I feel that if I go and visit her then it will be like red rag to a bull so need to talk to the manager first. Her friend (I call her Mrs Busybody) phoned my cousin last week, before we got home, wanting to know when we were home because my mother needed to be moved, she was not happy, her room was too small and she wanted to be near me. She also said I HAD to visit her. When she phoned last night, my husband spoke to her and she was as nice as pie! Not sure if she would have been the same to me but don't want to find out. Reckon I have enough on my plate! Any advice how to get rid of a caring but interfering friend of mums?
 

Nanak

Registered User
Mar 25, 2010
1,979
0
64
Brisbane Australia
Hi Lemoncrunch
The jetlag is a killer eh? Whereabouts in Australia were you?
Christmas in the heat is still odd after 25 years :D
Sorry your Mum is so upset. Its not easy when you have that extra pressure.
Thinking of you
Nanak
missing what has gone and scared of what is to come
 

lemoncrunch

Registered User
Sep 29, 2009
82
0
devon
Hi Nanak

We went to Queensland for 4 days (before the rains) and then to Sydney for 3 weeks where son is. We also spent Christmas in Perth with daughter in law's parents, where it was about 40 degrees on Christmas Day!

I managed to phone mum a couple of times but it is difficult with the time difference plus a houseful of family. Also sent her a couple of postcards. All probably forgotten within seconds.

Have been up since 4 am today. Thought I'd cracked it as I managed to get back to sleep yesterday morning and slept in till 9 am. Got lots to do this morning but will phone the care home and hopefully speak to the manager, if she is in. Really don't think it is worth speaking to mum.

It was a lovely trip but I always had mum in the back of my mind so couldn't forget everything about home 100%.
 

Nanak

Registered User
Mar 25, 2010
1,979
0
64
Brisbane Australia
Thats the problem. Its so far away. No popping in the car when you are needed.
I've always known this time will come you just think you have forever :(
Glad you enjoyed your holiday. Qld is a lovely state.
Nanak
missing what has gone and scared of what is to come
 

Helen33

Registered User
Jul 20, 2008
14,697
0
Morning lemoncrunch,

WELCOME back:) It was good to hear that you have a good break away and a definite few changes of scenery.

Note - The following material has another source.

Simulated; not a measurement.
{"formula": "Na2BeGeO4", "space_group": "P2_1/c", "property": "surface energy and band edges", "of": {"face": "(1 0 -2)", "termination": "Na, with O at 0.49 Å beneath it as cut"}, "method": {"name": "r²SCAN on a slab, with HSE06 for the band edges that are marked so", "program": "dft", "known_error": "In our tests on ten faces, ionisation energies were on average 0.4 eV off in HSE06 and 0.8 in r²SCAN, and up to 1.1 and 1.7 too low (MgO), and seven faces' affinities 0.3 and 0.4 eV off on average, and up to 0.9 and 1.2; the surface energy is untested."}, "notes": ["The band edges are the crystal's own, and leave out the face's states in the gap.", "The cut breaks 18.2 Na–O (2.28 to 2.74 Å) and 4.6 Be–O (1.67 Å) bonds per nm², for the two new faces together.", "The slab is bare and stoichiometric. A learned potential (PET-OMat) chose its cut and starting positions, from which r²SCAN relaxed it, with its middle held. A reconstruction may have been missed.", "The remaining notes are on the crystal's structure and ground state.", "The gap in r²SCAN is typically 20 to 30% too narrow, by our tests."], "caution": "Some of these results are doubtful; see the notes after them.", "structure": {"cell": {"a": 7.221, "b": 4.996, "c": 10.088, "beta": 90.29}, "sites": [["Na", "4e", 0.0009, 0.2096, 0.3906], ["Na", "4e", 0.2606, 0.6844, 0.3627], ["Be", "4e", 0.4995, 0.6566, 0.0871], ["Ge", "4e", 0.279, 0.1557, 0.1601], ["O", "4e", 0.0517, 0.2379, 0.1222], ["O", "4e", 0.3123, 0.6882, 0.6269], ["O", "4e", 0.3142, 0.218, 0.3306], ["O", "4e", 0.4545, 0.171, 0.5747]], "relaxed_in": "r²SCAN", "starting_structure": "a calculated one from the Materials Project", "slab": {"atoms": 160, "thickness_A": 20.7, "surface_cell": {"a": 5.0, "b": 17.57, "gamma": 90.0}}}, "values": {"surface_energy_J_per_m2": 0.62, "ionisation_energy_eV": 5.58, "electron_affinity_eV": 0.97, "ionisation_energy_hse06_eV": 6.4, "electron_affinity_hse06_eV": 0.66, "gap_at_face_eV": 4.49, "empty_surface_states_below_conduction_bottom_eV": 0.12, "tensile_surface_stress_averaged_over_directions_N_per_m": 0.3, "outer_atoms_move_out_from_slab_middle_A": {"Na": -0.15}}, "ground_state": {"method": "r²SCAN", "program": "dft", "energy_above_hull_meV_per_atom": 0, "magnetic_order": "none"}, "notes_on_the_results": {"notes": ["The lowest of the face's empty states lies only 1.09 eV under the vacuum level, and so may reach well outside the face."]}, "run_times": {"this_property": ["The learned potential PET-OMat, first guess at the structure, which DFT may not use (32 atoms): 10 s on 4 vCPUs (Intel Xeon).", "The learned potential PET-OMat, screening and relaxations of candidate slabs, 4 runs: from 2.6 min (at most 128 atoms, 1 face) to 14 min (at most 128 atoms, 12 faces) on 16 vCPUs (AMD EPYC), summing to 27 min.", "r²SCAN relaxation in a fixed cell, 6 runs (cell with vacuum): from 23 s (96 atoms, 4 k-points, 4 steps) to 1.9 min (160 atoms, 4 k-points, 5 steps) on 16 vCPUs, summing to 5.2 min.", "r²SCAN single point, 11 runs: from 7 s (64 atoms, 6 k-points, cell with vacuum) to 3.1 min (160 atoms, 10 k-points, cell with vacuum) on 16 vCPUs, summing to 8.3 min.", "r²SCAN single point (32 atoms, 45 k-points): 24 s on 4 vCPUs (Intel Xeon).", "r²SCAN single point with band energies, 3 runs (cell with vacuum): from 48 s (96 atoms, 15 k-points, bands at 29 k-points) to 2.9 min (160 atoms, 10 k-points, bands at 18 k-points) on 16 vCPUs, summing to 5.7 min.", "r²SCAN single point with band energies, 2 runs (32 atoms, bands at 1 k-point): 15 s (18 k-points) and 15 s (30 k-points) on 4 vCPUs (Intel Xeon).", "HSE06 single point with band energies (32 atoms, 18 k-points, bands at 1 k-point): 28 s on 16 vCPUs (Intel Xeon).", "HSE06 single point, 3 runs (cell with vacuum): from 72 s (64 atoms, 6 k-points) to 2.3 min (96 atoms, 3 k-points) on 16 vCPUs, summing to 5.2 min.", "Together these used 14 vCPU-hours.", "These runs were for 3 cuts of its faces together."]}}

I can imagine your mum always being somewhere in your mind because she is part of your life but, nevertheless, you deserved a break.

I now wish you strength to face the daily challenges, decisions, and stresses. It seems pretty sensible to me to not have to face a full onslaught from your mum until you feel up to it.

Love and best wishes
 

lemoncrunch

Registered User
Sep 29, 2009
82
0
devon
I have now just phoned the care home in the hope of speaking to the manager. She isn't in today apparently so I have to call tomorrow. But I am now racked with guilt. The carer I spoke to said that mum wasn't good and that she has been saying she wants to go home from the minute she got up and that she is very unhappy. She thinks that she needs to be taken out for a coffee and basically implied that I should drive down the 200 miles and take her out. When I explained I was a long way away she said she knew but her father had been in a care home in Wales and she had managed to get to see him plenty of times. I also said that I didn't think it would help as she has been saying she wanted to go home when she had her independence and was being taken out all the time. I also explained that when we brought her down in May, she wanted to go home within an hour of getting here and said it was boring!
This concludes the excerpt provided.